#### [WORK TO COMPLETE]
Return, word for word, only the lines of the data below that lie between the line with "F(g) (remark: not checked against measurements)." and the line with "A: The substitution", those two lines included.

#### [Saved data entries]
┏━━
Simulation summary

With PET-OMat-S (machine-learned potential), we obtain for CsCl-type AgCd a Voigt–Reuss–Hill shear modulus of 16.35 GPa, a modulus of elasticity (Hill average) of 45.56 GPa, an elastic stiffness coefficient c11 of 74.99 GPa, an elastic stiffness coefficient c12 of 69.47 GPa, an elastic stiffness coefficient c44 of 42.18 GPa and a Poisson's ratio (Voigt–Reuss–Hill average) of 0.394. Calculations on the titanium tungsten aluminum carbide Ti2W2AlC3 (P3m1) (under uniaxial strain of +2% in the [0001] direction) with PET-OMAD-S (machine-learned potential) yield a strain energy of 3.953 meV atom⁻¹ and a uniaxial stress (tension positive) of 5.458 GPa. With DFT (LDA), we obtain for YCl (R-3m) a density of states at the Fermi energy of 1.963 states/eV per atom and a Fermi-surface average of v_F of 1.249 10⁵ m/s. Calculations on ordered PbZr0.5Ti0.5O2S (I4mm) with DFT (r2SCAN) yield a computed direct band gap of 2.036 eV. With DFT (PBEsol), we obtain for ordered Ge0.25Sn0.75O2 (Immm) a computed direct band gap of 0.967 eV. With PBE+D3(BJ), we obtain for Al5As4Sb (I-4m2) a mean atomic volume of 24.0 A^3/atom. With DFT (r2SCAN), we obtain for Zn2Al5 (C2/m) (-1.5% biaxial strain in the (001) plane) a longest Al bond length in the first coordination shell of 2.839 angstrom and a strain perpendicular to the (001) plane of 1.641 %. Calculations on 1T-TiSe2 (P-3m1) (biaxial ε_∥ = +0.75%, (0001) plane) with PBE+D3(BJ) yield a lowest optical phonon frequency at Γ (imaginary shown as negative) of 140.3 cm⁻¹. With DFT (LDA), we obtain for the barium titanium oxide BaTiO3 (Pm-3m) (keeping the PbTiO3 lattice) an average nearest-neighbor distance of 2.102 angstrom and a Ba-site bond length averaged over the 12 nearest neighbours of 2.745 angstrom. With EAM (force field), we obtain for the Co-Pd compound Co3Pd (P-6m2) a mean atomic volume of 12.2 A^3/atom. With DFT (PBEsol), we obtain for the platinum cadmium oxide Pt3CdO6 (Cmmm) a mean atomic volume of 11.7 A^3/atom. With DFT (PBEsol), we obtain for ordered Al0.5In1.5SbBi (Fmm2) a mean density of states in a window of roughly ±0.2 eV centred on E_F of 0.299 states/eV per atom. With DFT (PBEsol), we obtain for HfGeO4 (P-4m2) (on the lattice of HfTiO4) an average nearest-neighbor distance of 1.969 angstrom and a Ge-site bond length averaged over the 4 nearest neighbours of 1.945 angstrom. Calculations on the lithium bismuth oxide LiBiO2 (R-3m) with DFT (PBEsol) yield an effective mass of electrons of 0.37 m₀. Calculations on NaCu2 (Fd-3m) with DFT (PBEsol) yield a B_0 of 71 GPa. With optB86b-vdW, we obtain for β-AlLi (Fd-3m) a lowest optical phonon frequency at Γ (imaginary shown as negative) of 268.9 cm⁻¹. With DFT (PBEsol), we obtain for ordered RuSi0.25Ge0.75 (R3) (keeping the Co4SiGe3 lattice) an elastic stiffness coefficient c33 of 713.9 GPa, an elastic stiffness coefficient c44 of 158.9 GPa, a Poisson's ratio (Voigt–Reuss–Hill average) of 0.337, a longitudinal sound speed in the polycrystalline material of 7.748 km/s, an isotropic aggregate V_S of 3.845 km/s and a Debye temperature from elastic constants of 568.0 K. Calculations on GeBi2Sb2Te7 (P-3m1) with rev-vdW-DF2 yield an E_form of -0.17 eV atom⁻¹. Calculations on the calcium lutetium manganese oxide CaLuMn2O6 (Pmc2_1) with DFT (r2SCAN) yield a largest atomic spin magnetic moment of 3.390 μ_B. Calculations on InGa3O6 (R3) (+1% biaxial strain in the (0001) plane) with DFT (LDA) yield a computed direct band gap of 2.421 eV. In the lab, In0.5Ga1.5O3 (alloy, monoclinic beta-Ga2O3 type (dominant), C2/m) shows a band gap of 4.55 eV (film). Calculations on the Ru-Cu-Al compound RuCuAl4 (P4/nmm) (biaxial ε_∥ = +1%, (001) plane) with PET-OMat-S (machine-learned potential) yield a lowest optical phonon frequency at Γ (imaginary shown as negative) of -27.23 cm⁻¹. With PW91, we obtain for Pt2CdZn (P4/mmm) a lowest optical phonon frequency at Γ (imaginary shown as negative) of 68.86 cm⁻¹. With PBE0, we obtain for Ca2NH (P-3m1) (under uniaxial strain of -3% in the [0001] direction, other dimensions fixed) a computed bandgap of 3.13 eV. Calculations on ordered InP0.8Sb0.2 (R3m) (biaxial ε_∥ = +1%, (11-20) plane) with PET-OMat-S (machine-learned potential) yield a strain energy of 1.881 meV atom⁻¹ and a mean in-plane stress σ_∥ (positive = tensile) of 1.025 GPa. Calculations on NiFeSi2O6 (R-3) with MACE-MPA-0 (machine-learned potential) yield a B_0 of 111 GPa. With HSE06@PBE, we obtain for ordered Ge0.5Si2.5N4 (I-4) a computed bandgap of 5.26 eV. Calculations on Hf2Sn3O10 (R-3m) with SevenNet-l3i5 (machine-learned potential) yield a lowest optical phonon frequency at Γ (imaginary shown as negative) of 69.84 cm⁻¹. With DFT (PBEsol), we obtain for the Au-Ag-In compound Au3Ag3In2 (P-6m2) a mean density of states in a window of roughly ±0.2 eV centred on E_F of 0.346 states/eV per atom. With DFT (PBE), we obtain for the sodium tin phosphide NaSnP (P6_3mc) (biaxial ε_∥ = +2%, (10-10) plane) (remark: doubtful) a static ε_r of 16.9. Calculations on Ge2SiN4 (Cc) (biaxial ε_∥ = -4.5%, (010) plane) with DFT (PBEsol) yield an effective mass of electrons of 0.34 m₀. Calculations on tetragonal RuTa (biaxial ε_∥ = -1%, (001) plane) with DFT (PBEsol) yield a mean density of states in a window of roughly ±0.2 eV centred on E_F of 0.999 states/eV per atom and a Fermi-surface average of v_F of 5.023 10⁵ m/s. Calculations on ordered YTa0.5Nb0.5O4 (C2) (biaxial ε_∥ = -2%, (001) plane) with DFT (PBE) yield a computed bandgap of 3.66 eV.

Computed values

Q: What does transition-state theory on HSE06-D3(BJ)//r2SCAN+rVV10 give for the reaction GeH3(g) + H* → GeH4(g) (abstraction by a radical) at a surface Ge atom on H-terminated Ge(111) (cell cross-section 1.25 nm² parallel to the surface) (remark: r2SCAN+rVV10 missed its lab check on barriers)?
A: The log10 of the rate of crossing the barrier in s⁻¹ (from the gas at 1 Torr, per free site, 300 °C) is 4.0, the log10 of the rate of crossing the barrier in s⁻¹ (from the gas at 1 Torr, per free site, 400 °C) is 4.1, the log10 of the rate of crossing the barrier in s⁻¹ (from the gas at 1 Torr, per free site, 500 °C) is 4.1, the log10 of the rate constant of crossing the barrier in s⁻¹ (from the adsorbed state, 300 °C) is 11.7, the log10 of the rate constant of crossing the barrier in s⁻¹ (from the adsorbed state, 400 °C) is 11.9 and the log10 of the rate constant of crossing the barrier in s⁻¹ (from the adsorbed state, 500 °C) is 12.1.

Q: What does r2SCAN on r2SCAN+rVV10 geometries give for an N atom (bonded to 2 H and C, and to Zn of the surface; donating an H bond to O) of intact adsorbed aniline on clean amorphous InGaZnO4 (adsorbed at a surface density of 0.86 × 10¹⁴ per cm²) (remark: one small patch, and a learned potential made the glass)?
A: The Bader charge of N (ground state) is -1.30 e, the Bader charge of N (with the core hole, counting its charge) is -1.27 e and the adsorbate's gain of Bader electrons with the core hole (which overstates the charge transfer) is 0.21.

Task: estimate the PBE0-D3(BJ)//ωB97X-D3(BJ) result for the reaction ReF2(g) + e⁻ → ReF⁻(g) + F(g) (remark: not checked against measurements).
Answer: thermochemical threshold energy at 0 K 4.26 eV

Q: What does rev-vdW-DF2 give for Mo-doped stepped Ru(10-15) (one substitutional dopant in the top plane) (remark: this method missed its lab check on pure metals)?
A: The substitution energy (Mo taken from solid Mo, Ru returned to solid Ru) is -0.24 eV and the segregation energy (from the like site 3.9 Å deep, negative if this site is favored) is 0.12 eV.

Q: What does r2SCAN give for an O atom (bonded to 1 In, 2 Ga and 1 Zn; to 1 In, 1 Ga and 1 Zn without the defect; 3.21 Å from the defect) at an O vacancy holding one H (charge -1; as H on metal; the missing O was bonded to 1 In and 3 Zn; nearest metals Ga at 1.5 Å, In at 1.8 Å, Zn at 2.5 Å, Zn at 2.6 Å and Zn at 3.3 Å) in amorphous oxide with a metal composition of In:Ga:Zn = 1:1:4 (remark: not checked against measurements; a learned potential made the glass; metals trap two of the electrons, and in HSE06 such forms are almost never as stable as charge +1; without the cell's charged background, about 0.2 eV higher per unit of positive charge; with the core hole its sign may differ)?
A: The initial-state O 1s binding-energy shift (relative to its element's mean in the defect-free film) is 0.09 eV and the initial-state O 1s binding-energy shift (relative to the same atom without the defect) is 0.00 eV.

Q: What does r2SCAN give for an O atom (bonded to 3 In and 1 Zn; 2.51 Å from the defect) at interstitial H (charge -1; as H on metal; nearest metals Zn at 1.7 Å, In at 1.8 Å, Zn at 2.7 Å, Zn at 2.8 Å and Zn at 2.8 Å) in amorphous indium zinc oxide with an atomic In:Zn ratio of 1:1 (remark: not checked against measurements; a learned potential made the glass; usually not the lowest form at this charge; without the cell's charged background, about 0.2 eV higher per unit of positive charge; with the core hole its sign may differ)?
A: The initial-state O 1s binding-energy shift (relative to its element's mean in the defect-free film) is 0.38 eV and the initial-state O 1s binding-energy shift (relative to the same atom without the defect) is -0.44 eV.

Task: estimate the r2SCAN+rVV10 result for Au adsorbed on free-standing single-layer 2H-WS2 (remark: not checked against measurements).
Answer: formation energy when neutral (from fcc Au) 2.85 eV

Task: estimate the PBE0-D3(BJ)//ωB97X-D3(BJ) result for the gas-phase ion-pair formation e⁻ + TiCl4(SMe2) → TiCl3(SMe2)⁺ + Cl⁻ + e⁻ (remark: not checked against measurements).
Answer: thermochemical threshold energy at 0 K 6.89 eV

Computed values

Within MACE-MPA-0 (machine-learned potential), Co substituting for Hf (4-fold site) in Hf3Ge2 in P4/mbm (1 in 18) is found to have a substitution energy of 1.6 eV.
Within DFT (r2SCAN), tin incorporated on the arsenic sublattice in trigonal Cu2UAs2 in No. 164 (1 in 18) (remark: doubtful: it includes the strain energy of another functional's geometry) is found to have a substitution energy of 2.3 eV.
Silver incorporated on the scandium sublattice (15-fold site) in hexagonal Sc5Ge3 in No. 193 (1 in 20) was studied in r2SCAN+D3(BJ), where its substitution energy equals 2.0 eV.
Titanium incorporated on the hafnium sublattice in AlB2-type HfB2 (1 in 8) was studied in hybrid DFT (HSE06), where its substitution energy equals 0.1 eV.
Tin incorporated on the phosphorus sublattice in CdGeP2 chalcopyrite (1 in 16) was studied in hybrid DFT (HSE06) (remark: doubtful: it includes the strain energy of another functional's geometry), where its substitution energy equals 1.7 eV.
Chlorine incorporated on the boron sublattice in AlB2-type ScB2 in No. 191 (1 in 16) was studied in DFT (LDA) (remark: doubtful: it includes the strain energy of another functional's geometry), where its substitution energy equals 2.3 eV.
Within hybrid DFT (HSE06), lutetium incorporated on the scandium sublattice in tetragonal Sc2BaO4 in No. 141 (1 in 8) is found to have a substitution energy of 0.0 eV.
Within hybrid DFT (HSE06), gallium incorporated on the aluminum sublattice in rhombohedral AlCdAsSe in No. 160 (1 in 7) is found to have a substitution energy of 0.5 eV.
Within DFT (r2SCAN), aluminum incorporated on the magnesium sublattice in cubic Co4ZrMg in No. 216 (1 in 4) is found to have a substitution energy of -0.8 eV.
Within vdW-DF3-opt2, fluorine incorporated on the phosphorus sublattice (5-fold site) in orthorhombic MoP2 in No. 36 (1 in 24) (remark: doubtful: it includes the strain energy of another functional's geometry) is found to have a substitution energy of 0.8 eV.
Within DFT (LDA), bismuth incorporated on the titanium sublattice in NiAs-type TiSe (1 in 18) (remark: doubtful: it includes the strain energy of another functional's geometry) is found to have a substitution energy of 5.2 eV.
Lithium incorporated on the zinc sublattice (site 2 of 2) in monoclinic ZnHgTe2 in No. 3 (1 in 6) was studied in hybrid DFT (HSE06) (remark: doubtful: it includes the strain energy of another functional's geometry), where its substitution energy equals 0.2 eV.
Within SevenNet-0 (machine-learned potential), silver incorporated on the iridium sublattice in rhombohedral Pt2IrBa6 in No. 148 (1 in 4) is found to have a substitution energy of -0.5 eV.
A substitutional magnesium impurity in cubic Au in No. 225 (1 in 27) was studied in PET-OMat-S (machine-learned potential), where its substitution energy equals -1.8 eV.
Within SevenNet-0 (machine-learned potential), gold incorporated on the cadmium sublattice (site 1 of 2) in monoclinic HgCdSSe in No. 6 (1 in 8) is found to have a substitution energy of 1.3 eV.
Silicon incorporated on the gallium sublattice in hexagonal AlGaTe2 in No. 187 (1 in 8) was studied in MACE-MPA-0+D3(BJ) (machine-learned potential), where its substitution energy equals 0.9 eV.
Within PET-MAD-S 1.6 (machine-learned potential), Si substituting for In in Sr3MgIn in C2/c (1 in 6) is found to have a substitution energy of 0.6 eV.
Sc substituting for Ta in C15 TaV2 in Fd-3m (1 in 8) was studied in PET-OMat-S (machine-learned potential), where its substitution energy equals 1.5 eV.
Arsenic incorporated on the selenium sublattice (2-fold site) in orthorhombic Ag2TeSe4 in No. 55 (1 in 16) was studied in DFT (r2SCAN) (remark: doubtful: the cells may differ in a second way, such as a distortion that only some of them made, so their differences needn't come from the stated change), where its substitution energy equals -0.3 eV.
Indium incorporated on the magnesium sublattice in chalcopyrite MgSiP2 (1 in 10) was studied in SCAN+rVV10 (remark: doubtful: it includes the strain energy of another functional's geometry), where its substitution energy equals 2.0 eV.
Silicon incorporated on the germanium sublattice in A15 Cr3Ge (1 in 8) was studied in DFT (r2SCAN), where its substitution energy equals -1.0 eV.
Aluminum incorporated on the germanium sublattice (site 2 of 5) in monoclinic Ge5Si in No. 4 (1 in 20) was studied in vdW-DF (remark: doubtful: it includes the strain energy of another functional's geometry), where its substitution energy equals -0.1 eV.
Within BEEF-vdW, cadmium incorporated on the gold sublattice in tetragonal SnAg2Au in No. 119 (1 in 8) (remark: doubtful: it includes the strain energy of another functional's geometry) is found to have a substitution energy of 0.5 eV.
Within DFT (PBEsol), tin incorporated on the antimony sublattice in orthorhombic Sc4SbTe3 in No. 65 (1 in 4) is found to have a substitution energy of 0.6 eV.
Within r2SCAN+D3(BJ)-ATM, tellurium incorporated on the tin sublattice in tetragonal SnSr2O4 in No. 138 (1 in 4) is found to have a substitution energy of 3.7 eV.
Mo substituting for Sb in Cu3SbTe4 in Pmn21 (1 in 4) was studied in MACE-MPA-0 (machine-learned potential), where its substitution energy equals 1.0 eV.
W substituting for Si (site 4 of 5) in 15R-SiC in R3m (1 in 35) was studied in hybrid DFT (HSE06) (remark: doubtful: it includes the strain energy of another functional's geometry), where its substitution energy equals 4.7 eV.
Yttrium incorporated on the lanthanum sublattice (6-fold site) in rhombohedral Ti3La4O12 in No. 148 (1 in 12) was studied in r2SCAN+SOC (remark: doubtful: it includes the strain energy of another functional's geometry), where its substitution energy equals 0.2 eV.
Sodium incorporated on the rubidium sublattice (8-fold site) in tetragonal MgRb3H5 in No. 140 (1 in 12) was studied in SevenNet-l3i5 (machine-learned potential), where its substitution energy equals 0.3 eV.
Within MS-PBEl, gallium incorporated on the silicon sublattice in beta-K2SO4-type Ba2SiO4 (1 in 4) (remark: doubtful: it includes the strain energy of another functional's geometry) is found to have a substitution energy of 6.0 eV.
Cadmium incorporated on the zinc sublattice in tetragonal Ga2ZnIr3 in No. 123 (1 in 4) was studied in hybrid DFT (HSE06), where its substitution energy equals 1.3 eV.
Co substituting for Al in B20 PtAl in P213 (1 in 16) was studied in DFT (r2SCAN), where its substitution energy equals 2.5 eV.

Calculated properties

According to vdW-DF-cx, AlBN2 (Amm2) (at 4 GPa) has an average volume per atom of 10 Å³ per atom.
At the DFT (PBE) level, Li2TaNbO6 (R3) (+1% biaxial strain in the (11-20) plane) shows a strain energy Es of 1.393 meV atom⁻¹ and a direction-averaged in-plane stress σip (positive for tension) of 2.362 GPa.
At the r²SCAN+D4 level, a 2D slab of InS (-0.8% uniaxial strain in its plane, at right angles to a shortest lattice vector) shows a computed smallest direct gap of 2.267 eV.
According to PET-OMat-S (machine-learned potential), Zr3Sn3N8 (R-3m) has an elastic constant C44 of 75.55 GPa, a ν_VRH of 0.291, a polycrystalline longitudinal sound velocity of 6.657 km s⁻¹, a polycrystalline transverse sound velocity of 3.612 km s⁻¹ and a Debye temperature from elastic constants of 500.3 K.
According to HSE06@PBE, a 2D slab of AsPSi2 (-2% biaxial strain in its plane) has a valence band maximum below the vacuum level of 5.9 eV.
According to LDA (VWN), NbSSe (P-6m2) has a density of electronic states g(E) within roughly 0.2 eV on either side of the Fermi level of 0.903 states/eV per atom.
┗━━
#### [REPLY]
Task: estimate the PBE0-D3(BJ)//ωB97X-D3(BJ) result for the reaction ReF2(g) + e⁻ → ReF⁻(g) + F(g) (remark: not checked against measurements).
Answer: thermochemical threshold energy at 0 K 4.26 eV

Q: What does rev-vdW-DF2 give for Mo-doped stepped Ru(10-15) (one substitutional dopant in the top plane) (remark: this method missed its lab check on pure metals)?
A: The substitution energy (Mo taken from solid Mo, Ru returned to solid Ru) is -0.24 eV and the segregation energy (from the like site 3.9 Å deep, negative if this site is favored) is 0.12 eV.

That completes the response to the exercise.